In India, till now there is no clarity regarding the status of cryptocurrency and its tax treatment. According to the Foreign Exchange Management Act (‘FEMA’), the term currency includes, ‘all currency notes, postal notes, postal orders, money orders, cheques, drafts, travelers cheques, letters of credit, bills of exchange and promissory notes, credit cards or such other similar instruments, as may be notified by the Reserve Bank.’ Further, the CGST Act 2017, defines the term ‘money’ in section 2(75) as ‘the Indian legal tender or any foreign currency, cheque, promissory note, bill of exchange, letter of credit, draft, pay order, traveler cheque, money order, postal or electronic remittance or any other instrument recognized by the Reserve Bank of India when used as a consideration to settle an obligation or exchange with Indian legal tender of another denomination but shall not include any currency that is held for its numismatic value.’
Thus, considering the above definitions, crypto or digital currencies don’t fall under the set criteria. Also, the taxation of any goods/services is governed by their classification under the taxation law.
On the subject of tax treatment, India lacks clarity. So in order to understand it better, we can look at the how other countries which have accepted virtual currency are treating this matter. In some countries, cryptocurrency is classified as ‘intangible property’ and hence is subject to GST. On the other hand, some countries consider it as ‘other negotiable instruments’ and exempt it from VAT/GST. For instance, under Singaporean tax law, the supply of the cryptocurrency is treated as a supply of services and hence GST is payable on supply, as well as on any subsequent trade of ‘virtual currency’ for other goods or services. In Canada, digital currencies are considered as intangible goods and tax is applied accordingly.

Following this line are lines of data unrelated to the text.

HSE run on nickel osmium fluoride (NiOsF6) [R-3, No. 148] finished: sizes of the largest moments within atomic spheres (Ni) = 1.75 μB, sizes of the largest moments within atomic spheres (Os) = 1.05 μB
HSE run on potassium osmium oxide (K5OsO6) [C2/m, No. 12] finished: sizes of the largest moments within atomic spheres (Os) = 0.42 μB
HSE run on francium sodium uranium chloride (Fr2NaUCl6) [Fm-3m, No. 225] finished: sizes of the largest moments within atomic spheres (U) = 2.71 μB
HSE run on potassium manganese chloride (KMn2Cl6) [C2/m, No. 12] finished: sizes of the largest moments within atomic spheres (Mn) = 4.17 μB
HSE run on MnGa2TeO8 [Cmmm] finished: sizes of the largest moments within atomic spheres (Mn) = 2.63 μB
HSE run on scandium vanadium oxide (Sc2V4O9) [P2/c, No. 13] finished: sizes of the largest moments within atomic spheres (V) = 1.52 μB
HSE run on iron titanium chloride (Fe2TiCl8) [C2/m, No. 12] finished: sizes of the largest moments within atomic spheres (Fe) = 3.45 μB
HSE run on K3CaMn2Br9 [P-3m1] finished: sizes of the largest moments within atomic spheres (Mn) = 4.51 μB
HSE run on Ti2V4C3S3 [C2/c] finished: sizes of the largest moments within atomic spheres (V) = 1.25 μB
HSE run on lithium cobalt aluminum fluoride (LiCoAlF6) [P42nm, No. 102] finished: sizes of the largest moments within atomic spheres (Co) = 2.66 μB
HSE run on cesium lead cobalt fluoride (Cs2PbCo3F12) [P-1, No. 2] finished: sizes of the largest moments within atomic spheres (Co) = 3.16 μB, sizes of the largest moments within atomic spheres (F) = 0.14 μB
HSE run on 6H-BaFeO3 [P63/mmc] finished: sizes of the largest moments within atomic spheres (Fe) = 3.85 μB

Clearly, the taxability issues have been accordingly defined by the countries which have recognized and classified the virtual currencies. India’s stand on the status and tax issue of the digital currency still remains unclear which will lead to tax and regulatory issues. Despite the fact that regulations on digital currencies will defeat their basic purpose of being free from any government interference, the issue needs to be addressed by the Indian government. Through the use of digital currencies and related technology in India, the government should look to develop the Indian economy.